Haneta remembers the interview fondly, recalling the gentle cultural collision of The Library’s first ever whanau interview.

Starting in February 1996, Haneta became the first Māori Resources Librarian in the South Island. The Polytechnic Library staff formally handed Haneta over to the Library in a powhiri, that was attended by Library colleagues, Ngāi Tahu representatives, kaumatua, the president of Te Ropu Whakahau & whanau. Haneta said “the powhiri was an important milestone for the library & set the scene for many more cultural activities to come over the next 13 years”

While the library had identified a need for a librarian with specialist Māori knowledge, the specific nature of the role and it’s responsibilities was to be worked out over time. Haneta began with a rickety old wooden trolley, searching the collections in Central Library to locate & gather together appropriate resources. After six months she had filled several trolleys of material and this became the starting point for the Māori collection, now called ‘Ngā Pounamu Māori’ (green stone treasures).

Creating Maori Collections in Our Community Libraries

One of her most satisfying achievements is the development of 19 more Māori collections in all community libraries across the city.

Kowhaiwhai Piko o MātaurangaIn 1998 Haneta worked with a local artist Grace Voller to create a unique logo to identify Māori material throughout the network. The green & white logo is called ‘Kowhaiwhai Piko o Mātauranga’ (unity in knowledge). The concept behind the logo reflects our relationship with Tangata Whenua.

In 1999 under the new title of Māori Resources & Services Librarian, Haneta began to develop and expand the collection. She was able to begin purchasing resources and filling the gaps in the collection in areas such as Māori language resources, Māori art and tribal histories. As the collection expanded so did the demand for services and in 2003 Haneta was promoted to the role of Kaiwhakahaere Ratonga Maori, Māori Services Coordinator reporting directly to the Library Manager, Sue Sutherland who Haneta says was an excellent mentor.

The next five years were spent developing the libraries’ bi-cultural presence and commitment. This included Treaty of Waitangi & te reo Māori training for staff, a signage project that resulted in bilingual signs on display in all libraries; Māori names for each library in our network; a whakapapa guide; a set of traditional tukutuku panels for the Ngā Pounamu Māori Centre in Central Library; the development of Ti Kouka Whenua, a website looking at local historical places of importance to Māori including some important community groups & organisations; of special significance for the Library was winning the Local Govt section in the Inaugural National Māori language Week awards in 2004 and being runners up in the Supreme Award section, just coming in behind TVNZ. The Māori Zone on the Libraries’ website is a true testament to the growth & development of Māori information resources & services at Christchurch City Libraries.

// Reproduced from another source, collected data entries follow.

Relaxed structures from a DFT study of an O vacancy near the interface of amorphous Al2O3 on amorphous InGaZn4O7

They can include metastable forms and reference structures, such as a clean host or a free molecule. Learned potentials proposed many of the starting structures, and made any amorphous part.

A reaction's end (Al52Ga11H2In11O154Zn44, charge +2), relaxed in r2SCAN:
274
Lattice="11 0 0 0 11 0 0 0 25.5228" pbc="T T T"
O 2.166 0.266 0.111
Al 3.579 1.324 0.133
Zn 3.577 4.306 0.075
Zn 2.446 6.779 0.108
Zn 0.523 1.272 0.196
O 5.516 3.829 0.158
O 8.583 7.764 0.167
Al 10.686 4.567 0.332
Zn 5.082 8.647 0.348
Zn 10.564 7.888 0.424
Ga 6.655 0.505 0.475
In 7.578 5.837 0.62
O 7.018 9.74 0.558
O 3.196 8.741 0.754
Zn 8.646 2.293 1.41
O 6.013 7.202 1.392
O 2.994 5.571 1.45
O 3.824 1.927 1.806
O 10.429 1.541 1.868
O 7.796 3.981 2.046
O 6.861 1.351 2.105
O 10.851 4.473 2.131
O 0.741 7.629 2.146
In 7.737 8.454 2.068
In 5.761 3.2 2.222
Zn 4.465 6.548 2.339
Zn 1.316 5.772 2.504
Zn 2.304 8.822 2.53
O 8.675 6.632 2.586
Zn 10.702 10.952 2.963
Ga 2.988 0.89 3.112
O 9.465 9.46 3.119
O 1.663 10.586 3.091
Zn 0.29 2.805 3.155
O 4.953 4.912 3.265
In 8.895 4.839 3.644
Zn 10.396 7.698 3.572
O 3.717 7.862 3.608
O 6.792 9.503 3.592
Zn 6.245 0.633 3.813
O 4.379 10.964 3.848
O 2.073 2.33 4.094
O 5.481 2.531 4.334
In 3.541 3.825 4.437
O 1.957 5.378 4.419
Zn 5.122 8.937 4.434
Ga 8.346 9.826 4.597
O 10.25 3.445 4.737
O 10.695 0.517 4.901
Zn 5.717 5.746 4.872
O 0.848 8.236 4.943
O 9.841 6.333 5.061
Zn 2.583 7.24 5.086
Zn 1.123 10.117 5.222
O 7.701 0.402 5.282
O 7.528 4.958 5.302
O 6.348 7.353 5.618
Zn 4.266 0.465 5.743
In 0.331 4.95 5.692
Zn 9.353 1.484 5.942
Zn 1.095 1.622 5.94
O 8.845 8.663 5.878
Ga 8.101 6.832 5.978
O 4.544 4.612 6.056
O 2.432 0.238 6.217
In 6.421 3.222 6.179
O 5.131 9.745 6.189
In 10.667 7.954 6.73
H 1.723 3.582 6.807
O 3.258 7.731 6.818
Zn 6.675 10.795 6.927
O 5.418 1.429 7.009
O 8.17 2.386 7.145
Zn 5.365 8.167 7.284
O 0.585 6.107 7.415
Zn 2.751 9.571 7.44
O 10.907 1.681 7.511
O 0.741 9.525 7.461
O 8.818 6.926 7.761
Zn 4.63 5.083 7.955
O 6.209 4.012 8.183
Zn 2.382 6.749 8.202
Ga 1.835 3.745 8.43
O 6.783 9.592 8.429
Zn 4.285 1.039 8.528
Zn 9.695 2.88 8.492
O 5.558 6.714 8.535
Zn 0.175 0.025 8.554
Zn 6.983 2.346 8.803
Zn 7.245 5.613 8.891
O 3.874 10.216 8.884
O 3.017 5.037 9.036
Zn 10.2 5.717 8.956
O 2.881 2.321 9.136
In 8.397 8.556 9.241
O 8.747 4.471 9.303
O 0.334 3.956 9.399
O 9.617 10.217 9.598
H 3.457 2.87 9.744
O 2.381 7.699 9.821
O 5.71 1.348 9.933
O 8.582 2.053 10.034
Zn 5.752 10.205 10.103
O 1.259 0.028 10.206
O 10.426 7.168 10.214
O 7.531 7.067 10.41
Zn 5.525 7.258 10.394
In 2.887 9.571 10.669
Ga 8.634 0.385 10.779
Ga 1.076 7.267 11.015
Ga 8.435 3.674 11.088
In 2.137 1.616 11.24
Zn 3.449 5.121 11.237
O 4.806 8.828 11.244
O 6.611 3.899 11.314
Zn 0.413 4.413 11.345
Zn 10.832 10.001 11.323
O 7.309 10.27 11.271
Ga 5.462 2.44 11.398
O 3.749 3.181 11.379
Zn 8.97 6.943 11.749
O 3.588 0.253 11.786
O 9.608 4.941 11.807
O 4.939 6.123 11.934
O 1.698 5.775 12.003
O 1.217 8.83 11.981
O 9.854 0.451 12.131
O 0.704 2.713 12.185
O 9.432 8.658 12.595
O 8.444 2.623 12.849
Zn 6.474 5.29 12.761
Zn 4.758 7.826 12.991
Zn 7.781 9.581 13.023
O 5.671 1.602 13.116
Ga 10.171 1.992 13.148
Al 4.175 0.504 13.407
O 8.008 6.228 13.584
Zn 0.035 8.595 13.646
Zn 9.678 5.276 13.773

Working at National and International Level

Haneta has been instrumental in the Libraries’ reputation as one of the leading libraries in bi-cultural services in New Zealand. She now mentors other Māori librarians throughout New Zealand and was the South Island representative for Te Rōpū Whakahau (Māori in Libraries and Information Management) for several years. She credits this group with the Māori knowledge management skills and extensive networks she now has.

Involvement in the bi-annual International Indigenous Library Forum has given Haneta a global context for her work. In 2002 she attended the first Forum in Auckland and she recently attended the sixth forum at Te Wānanga o Raukawa. “New Zealand is leading the way in the field of indigenous libraries and information management – so it’s good that mentoring can happen at an international level too” she comments.

Christchurch City Libraries’ first Bi-Cultural Plan Ngā Tapuwae Hou (2002-2007) was another huge milestone for the Libraries - and for Haneta. It was the first time the Library had formally recognized and planned for bi-cultural objectives. Implementing the document was to bring about yet more expansion and change over the next five years.